Oklahoma Principal Facing Child Abuse Charges for Paddling Elementary School Students So Hard They Bruised

Stock image: School principal Gary Gunckel is facing felony child abuse charges after paddling two students. Getty Images

A school principal who spanked two students with a wooden paddle is facing abuse charges after the mother reported severe bruising. The students were reportedly punished for arguing with each other, and the paddling took place on September 6. Photos seen by Pittsburg County Sheriff Deputy Cody Vaughn showed both children with severe bruising.

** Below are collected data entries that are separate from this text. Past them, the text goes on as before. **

orthorhombic CsMgCrF6 (#74)
functional: r²SCAN+U
calculated density: 3.95 g/cm^3
formation energy with respect to competing phases: -31 meV/atom

rhombohedral CuCoVO4 (#146)
functional: r²SCAN+U+rVV10
calculated density: 4.17 g/cm^3
formation energy with respect to competing phases: 46 meV/atom

GaGeCO6 (P-1)
functional: r²SCAN+rVV10
calculated density: 3.33 g/cm^3
formation energy with respect to competing phases: 104 meV/atom
atomization energy per atom: 5.14 eV atom⁻¹

FeHf2ZrN5 (C2/m)
functional: DFT (r2SCAN)
calculated density: 8.35 g/cm^3
formation energy with respect to competing phases: 29 meV/atom
atomization energy per atom: 6.67 eV atom⁻¹

rhombohedral Al2O3 (#166)
functional: DFT (r2SCAN)
calculated density: 3.12 g/cm^3
formation energy with respect to competing phases: 278 meV/atom
atomization energy per atom: 6.17 eV atom⁻¹
observed: Al2O3 (corundum, R-3c): density 3.98 g/cm³, cohesive energy 731 kcal/mol

tetragonal CaYFe4Si4 (#123)
functional: DFT (r2SCAN)
calculated density: 4.93 g/cm^3
formation energy with respect to competing phases: 19 meV/atom
atomization energy per atom: 4.82 eV atom⁻¹
total DOS at the Fermi energy: 0.41 per eV per atom

spinel Li2NiMn3O8
functional: r²SCAN+U
calculated density: 4.45 g/cm^3
formation energy with respect to competing phases: -26 meV/atom

monoclinic In2SbTe2 (#12)
functional: r²SCAN+rVV10
calculated density: 6.22 g/cm^3
formation energy with respect to competing phases: 24 meV/atom
atomization energy per atom: 2.95 eV atom⁻¹

K8Pb2O7(O2) (P1)
functional: DFT (r2SCAN)
calculated density: 3.73 g/cm^3
formation energy with respect to competing phases: 34 meV/atom
atomization energy per atom: 3.32 eV atom⁻¹

Cu2AuGe (Pmmn)
functional: DFT (r2SCAN)
calculated density: 11.59 g/cm^3
formation energy with respect to competing phases: 87 meV/atom
atomization energy per atom: 3.72 eV atom⁻¹
total DOS at the Fermi energy: 0.26 per eV per atom

monoclinic La2AlWN5 (#14)
functional: DFT (r2SCAN)
calculated density: 6.19 g/cm^3
formation energy with respect to competing phases: 50 meV/atom
atomization energy per atom: 6.23 eV atom⁻¹

triclinic BiCu3O4 (#2)
functional: r²SCAN+rVV10
calculated density: 7.33 g/cm^3
formation energy with respect to competing phases: 111 meV/atom
atomization energy per atom: 4.11 eV atom⁻¹

orthorhombic BaAuGaSe3 (#43)
functional: DFT (r2SCAN)
calculated density: 6.19 g/cm^3
formation energy with respect to competing phases: 4 meV/atom
atomization energy per atom: 3.82 eV atom⁻¹

orthorhombic SrZnS2 (#36)
functional: DFT (r2SCAN)
calculated density: 3.80 g/cm^3
formation energy with respect to competing phases: 41 meV/atom
atomization energy per atom: 3.98 eV atom⁻¹

orthorhombic BaZn2O3 (#71), non-spin-polarized
functional: DFT (r2SCAN)
calculated density: 6.59 g/cm^3
atomization energy per atom: 4.28 eV atom⁻¹

orthorhombic YAuRu2O6 (#41)
functional: DFT (r2SCAN)
calculated density: 7.70 g/cm^3
formation energy with respect to competing phases: 115 meV/atom
atomization energy per atom: 5.34 eV atom⁻¹
total DOS at the Fermi energy: 0.16 per eV per atom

[DFT-r2SCAN] ScBiSbInO6 in R3: VRH shear modulus G = 35.14 GPa, Young's modulus (Voigt–Reuss–Hill average) = 84.86 GPa, elastic stiffness c11 = 140.1 GPa, elastic stiffness c12 = 57.78 GPa, elastic stiffness c13 = 3.74 GPa, elastic stiffness c33 = 71.00 GPa
[PBEsol+D3(BJ)] Al3InPSb3 in R3m: volume = 27.4 A^3/atom
[DFT-r2SCAN] AlRhWNb in P4mm: D(E) averaged from about 0.2 eV below to about 0.2 eV above E_F = 0.736 states/eV per atom, mean carrier speed at the Fermi energy = 3.229 10⁵ m/s, direction-averaged ω_p = 4.158 eV, intraband plasma frequency ω_p (E ∥ ab) = 4.637 eV, Drude plasma energy ħω_p along the c axis = 2.978 eV, orientation-averaged ρλ product = 11.17 10⁻¹⁶ Ω m²
[PET-OMat-S (machine-learned potential)] SnMn4Sr4Ge3 in I4mm (remark: not the ground state): volume = 25.1 A^3/atom
[DFT-HSE06] rock-salt zinc oxide in Fm-3m: calculated E_g = 2.70 eV [lab value: ZnO (phase not stated): band gap 3.4 eV (bulk, experimental value)]
[DFT-PBEsol] CaAg2In in Fm-3m: volume = 20.8 A^3/atom
[PET-OMat-S+D3(BJ) (machine-learned potential)] stannite Cu2CdGeSe4 in I-42m, +1.6% uniaxial strain along [100]: strain energy per atom = 0.647 meV per atom, applied uniaxial stress (σ > 0 for tension) = 0.567 GPa
[DFT-HSE06] Ba3HfZrTiO9 in P3m1: lowest zone-center optical phonon frequency (negative if imaginary) = 85.31 cm⁻¹
[DFT-r2SCAN] NbTaCN in P-6m2: ρ = 11.16 g/cm3, avg. NN distance r_NN = 2.225 angstrom, unit cell dimension a = 2.998 angstrom, lattice parameter c = 11.46 angstrom, average distance from the Nb site to its 6 nearest neighbors = 2.253 angstrom
[r²SCAN+D3(BJ)] As4Se3SCl4 in Cm: ρ = 3.945 g/cm3, avg. NN distance r_NN = 2.444 angstrom, unit cell dimension a = 12.32 angstrom, b = 7.497 angstrom, lattice parameter c = 8.910 angstrom, conventional-cell β = 133.4 degrees
[AM05] La3O4At in P4/mmm: average electron effective mass = 0.30 mₑ
[DFT-PBEsol] NaTlAu2Te2 in P-3m1: bulk modulus B = 38 GPa
[DFT-HSE06] PdY in Cmcm, uniaxial [010] strain of -1.2% (remark: without LO-TO splitting): top zone-centre optical mode = 173 cm⁻¹
[DFT-HSE06] Ni3Pd2CrP3 in Amm2: D(E) averaged from about 0.4 eV below to about 0.4 eV above E_F = 0.304 states/eV per atom, spin polarisation of the electronic states near the Fermi level = -8.79 %, largest single-site spin moment (m_max) = 3.030 μ_B, formation energy referenced to the P-62m phases of PdNiP and CrNiP = 16.38 meV per atom
[DFT-r2SCAN] B1 yttrium nitride, ε_biax = +1% in the (001) plane: strain energy per atom = 3.331 meV per atom, avg. in-plane stress (+ = tension) = 3.543 GPa
[DFT-r2SCAN] LaYCu2O2Te2 in P4mm: hole effective mass (harmonic mean over directions) = 0.466 mₑ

First-principles data

Crystal & Symmetry & Case & Method & Remark & Result \\
\hline
monoclinic ZrO2 & P21/c & Al on Zr's site next to Ge on Zr's site & HSE06 & the host may rearrange around Al_Zr–Ge_Zr(+2); shallow levels aren't counted & highest stable charge 2 e \\
MgCd7O8 & P3m1 & interstitial Cd & r2SCAN with HSE06 band edges & further charges may be stable & transition level above valence band (+2/+1) 1.38 eV; transition level below conduction band (+2/+1) 0.08 eV; transition level above valence band (+1/0) 1.44 eV; transition level below conduction band (+1/0) 0.02 eV \\
TcSbO$_2$F$_8$ (1 0 -1) surface & P2$_1$/c & outermost layer O (out of OF$_2$), subsurface O, F (out of OF$_2$), Tc (out of TcF), 2 F, F, 2 F, F (out of TcF), OF (out of OF$_2$), Sb, O, Sb, 2 F (out of OF$_2$) and TcF, from the bulk band edges & r2SCAN+rVV10 & - & ionization energy 9.37 eV \\
SnCuLa$_3$S$_7$ & P6$_3$ & neutral $\mathrm{V_{S}}$ center, Wyckoff 6c, x = 0.09, y = 0.57, z = 0.26, sulfur-rich & r2SCAN & - & unrelaxed formation energy 2.48 eV; change of net moment 0.0 μB \\
Rb7Au5O2 & Immm & (101) surface, ending in half a plane of Rb over Au, from the bulk band edges & HSE06 & - & electron affinity 1.49 eV \\
y-YPS & - & $\mathrm{Al_{Si}}$ center, Wyckoff 2e, fractional coordinates (0.15, 0.25, 0.57), defect formation energy minimized over allowed chemical potentials & r2SCAN with HSE06 band edges & further charges may be stable & formation energy with Fermi level at valence band top (charge +1) 2.67 eV; formation energy with Fermi level at valence band top (charge 0) 2.02 eV; formation energy with Fermi level at valence band top (charge -1) 3.64 eV \\
Zr$_3$MgN$_4$ (0 0 1) surface & I4/mmm & outermost layer MgZrN$_2$, subsurface Zr$_2$N$_2$ and, on the other side, outermost layer Zr$_2$N$_2$, subsurface MgZrN$_2$ & r2SCAN & - & mean surface energy 1.46 J/m²; mean tensile surface stress averaged over directions 3.2 N/m \\
F6InSc & R-3 & (10-14) facet, outermost layer 2 F, subsurface ScInF2, from the bulk band edges & HSE06 & - & ionization energy 12.98 eV \\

First-principles data

LDA predicts that a 2D sheet of LiVI<sub>4</sub> (remark: not the ground state) has a magnetic moment per atom of 0.00 μB per atom.
r2SCAN+rVV10 gives AlB<sub>2</sub>N<sub>3</sub> (Fmm2) a calculated energy gap of 3.38 eV.
MS2 predicts that GeSn<sub>4</sub>C (Cm) has a N(E) within ~0.2 eV of E<sub>F</sub> of 0.136 states/eV per atom.
PET-OMat-S (machine-learned potential) gives hcp Nb (P6<sub>3</sub>/mmc) a relative energy E<sub>rel</sub> (reference: P6/mmm structure) of 68.27 meV/atom.
LDA predicts that Zr<sub>3</sub>Fe<sub>6</sub>Sn<sub>2</sub>C (P-3m1) has a N(E) within ~0.4 eV of E<sub>F</sub> of 0.742 states/eV per atom.
PBE+D3(BJ) predicts that Ta<sub>2</sub>PdS<sub>6</sub> (C2/m) (uniaxially strained by -1.5% along [010]) has a lattice parameter a of 11.63 angstrom, a b-axis lattice constant of 3.197 angstrom, a unit-cell edge length c of 9.863 angstrom, a density ρ of 6.594 g/cm³, a ⟨d<sub>NN</sub>⟩ of 2.398 angstrom and a shortest Ta nearest-neighbour distance of 2.463 angstrom. When Ta2PdS6 (C2/m) is measured, a = 11.787, b = 3.272, c = 9.971 Å (diffraction, on the paper's own axes).
r2SCAN gives CoAl2 (P-3m1) a N(E) within ~0.2 eV of E<sub>F</sub> of 0.451 states/eV per atom, an average band velocity magnitude at E<sub>F</sub> of 5.284 10⁵ m/s, an electron spin polarization in an energy window around E<sub>F</sub> of -26.69 % and a maximum site-projected spin moment of 1.074 μ_B.
LDA predicts that NbWMoSi<sub>6</sub> (Fmm2) has a N(E) within ~0.2 eV of E<sub>F</sub> of 0.285 states/eV per atom.
optB88-vdW gives TaWCN (Pmm2) (biaxially strained by +1% in the (001) plane) a N(E) within ~0.2 eV of E<sub>F</sub> of 0.071 states/eV per atom.
PBE predicts that Mg<sub>2</sub>HfGeO<sub>6</sub> (R3) (remark: doubtful) has a directional harmonic mean hole mass ⟨1/m<sub>h</sub>*⟩⁻¹ of 4.393 m_0.
PBEsol predicts that RbKS<sub>3</sub> (Cmc2<sub>1</sub>) (uniaxially strained by -3% along [001]) has a calculated energy gap of 1.33 eV.
GW (G0W0@PBE) gives TiPtSi (F-43m) a calculated E<sub>g</sub>^dir of 2.400 eV.
PBEsol gives 2H-CuInO<sub>2</sub> (P6<sub>3</sub>/mmc) a calculated energy gap of 0.35 eV.
SevenNet-0 (machine-learned potential) gives Fe2NiNO (I4mm) (-1.6% biaxial strain in the (100) plane) a cell volume per atom of 9.5 Å3/atom.
GFN1-xTB (tight binding) gives AlB<sub>5</sub>P<sub>6</sub> (Cm) (uniaxially strained by +1.6% along [100]) a cell volume per atom of 13.6 Å3/atom.
PBEsol gives KLiH2O2 (Pm) a mean distance d<sub>avg</sub> of the 14 nearest atoms from the K site of 2.865 angstrom.
LDA predicts that EuRu<sub>4</sub>P<sub>12</sub> (Im-3) has a maximum site-projected spin moment of 6.564 μ_B.
rigid-ion Morse (force field) gives α-quartz GeO<sub>2</sub> (P3<sub>2</sub>21) a cell volume per atom of 16.6 Å3/atom. In the lab, it shows a volume of 13.54 Å³/atom (298 K, diffraction).
r2SCAN+rVV10 gives Sc<sub>2</sub>GaAlN<sub>4</sub> (Cm) ((001) biaxial strain, ε<sub>∥</sub> = -4.5%, ε<sub>⊥</sub> = 0) a calculated E<sub>g</sub>^dir of 1.980 eV.
PBEsol gives MnCu<sub>7</sub>As<sub>4</sub> (Amm2) (at the lattice parameters of MnCu<sub>7</sub>Sb<sub>4</sub>) a magnetic moment per atom of 0.28 μB per atom.
r2SCAN predicts that PdNi (P-3m1) (-3% biaxial strain in the (0001) plane, other dimensions held) has a N(E) within ~0.2 eV of E<sub>F</sub> of 1.550 states/eV per atom, an average band velocity magnitude at E<sub>F</sub> of 2.577 10⁵ m/s, an electron spin polarization in an energy window around E<sub>F</sub> of -75.52 % and a maximum site-projected spin moment of 0.875 μ_B.
PBEsol gives NbTi3O8 (Immm) a cell volume per atom of 10.7 Å3/atom.
r2SCAN gives HfTaAlC (P-6m2) (remark: doubtful) a configurational energy relative to the ordered P-3m1 structure containing 0% unlike pairs of -25.81 meV/atom.
PBEsol gives In<sub>2</sub>AlN<sub>3</sub> (P-3m1) a directional harmonic mean hole mass ⟨1/m<sub>h</sub>*⟩⁻¹ of 0.636 m_0.
MACE-MPA-0+D3(BJ) (machine-learned potential) gives Mg<sub>2</sub>STe (P3m1) (biaxially strained by -2% in the (11-20) plane) a cell volume per atom of 27.0 Å3/atom.
r2SCAN predicts that a 2D sheet of Sc<sub>2</sub>Te<sub>3</sub> (uniaxial ε = +2% along the shortest lattice translation) (remark: without LO-TO splitting) has an ω<sub>max</sub>(Γ) of 248 cm⁻¹.
PBE+D3(BJ) predicts that InAlN<sub>2</sub> (P3m1) (uniaxially strained by +3% along [0001]) has a cell volume per atom of 13.2 Å3/atom.
revTPSS gives Ti<sub>2</sub>NbN<sub>3</sub> (P-3m1) (biaxially strained by -1.5% in the (0001) plane) a N(E) within ~0.2 eV of E<sub>F</sub> of 0.440 states/eV per atom.
LDA gives Ru3Co2Ni (P4/mmm) (remark: doubtful: it includes the strain energy of another functional's geometry) a heat of formation of 0.37 eV per atom.
PET-OMAD-S (machine-learned potential) predicts that Heusler LiPd2Ge (Fm-3m) has a cell volume per atom of 13.4 Å3/atom.
CHGNet 0.3.0 (machine-learned potential) predicts that Ruddlesden-Popper Ba<sub>2</sub>ZrO<sub>4</sub> (I4/mmm) has an arithmetic mean of the Voigt and Reuss shear moduli of 44.22 GPa, a Young's modulus (Voigt–Reuss–Hill average) of 115.6 GPa, an elastic modulus C<sub>11</sub> of 192.5 GPa, an elastic modulus C<sub>12</sub> of 52.09 GPa, an elastic modulus C<sub>13</sub> of 63.78 GPa and an elastic modulus C<sub>33</sub> of 157.8 GPa.
r2SCAN predicts that Sc<sub>6</sub>InN<sub>7</sub> (R-3m) (uniaxially strained by +2.25% along [11-20]) has a calculated E<sub>g</sub>^dir of 1.594 eV.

Gary Gunckel, the principal of Indianola Public Schools in Oklahoma, has been charged with felony child abuse. He paddled the boys for disciplinary reasons—which is legal in Oklahoma. Gunckel, 50, also had permission from the parents to do so. However, they now argue that he used "excessive force."

The boys Gunckel spanked were aged 10-years-old and 11-years-old. According to the McAlester News-Capital, the Indianola Public Schools superintendent Adam Newman said Gunckel had been placed on administrative leave. On Friday, the school principal pleaded innocence at the Pittsburg County Courthouse. He spoke to McAlester News-Capital after his hearing and said he was "confident everything will turn out fine."

A statement from Newman's office stated that Gunckel will remain on leave until the "legal process determines the outcomes. In addition to following district policy, all administrators are asked to contact parents and offer alternatives to the discipline options," Newman said. "While the district has a policy in place that outlines the student discipline, including the types of discipline methods available for administrators to utilize, the administration will seek input from our community and parents, to determine their thoughts and opinions on whether or not we will change the discipline policy."

Last month, a school in Georgia announced it would start spanking students again. Georgia School for Innovation and the Classic contacted parents asking for permission to strike their children with a wooden paddle. If they refused permission, the alternative punishment would be up to five days' suspension.

Speaking to USA Today, superintendent Jody Boulineau said the corporal punishment had officially been reinstated—but did not reveal if any students had yet been struck. Students would be taken "behind closed doors," forced to put their hands on their knees or furniture, and "struck on the buttocks with a paddle."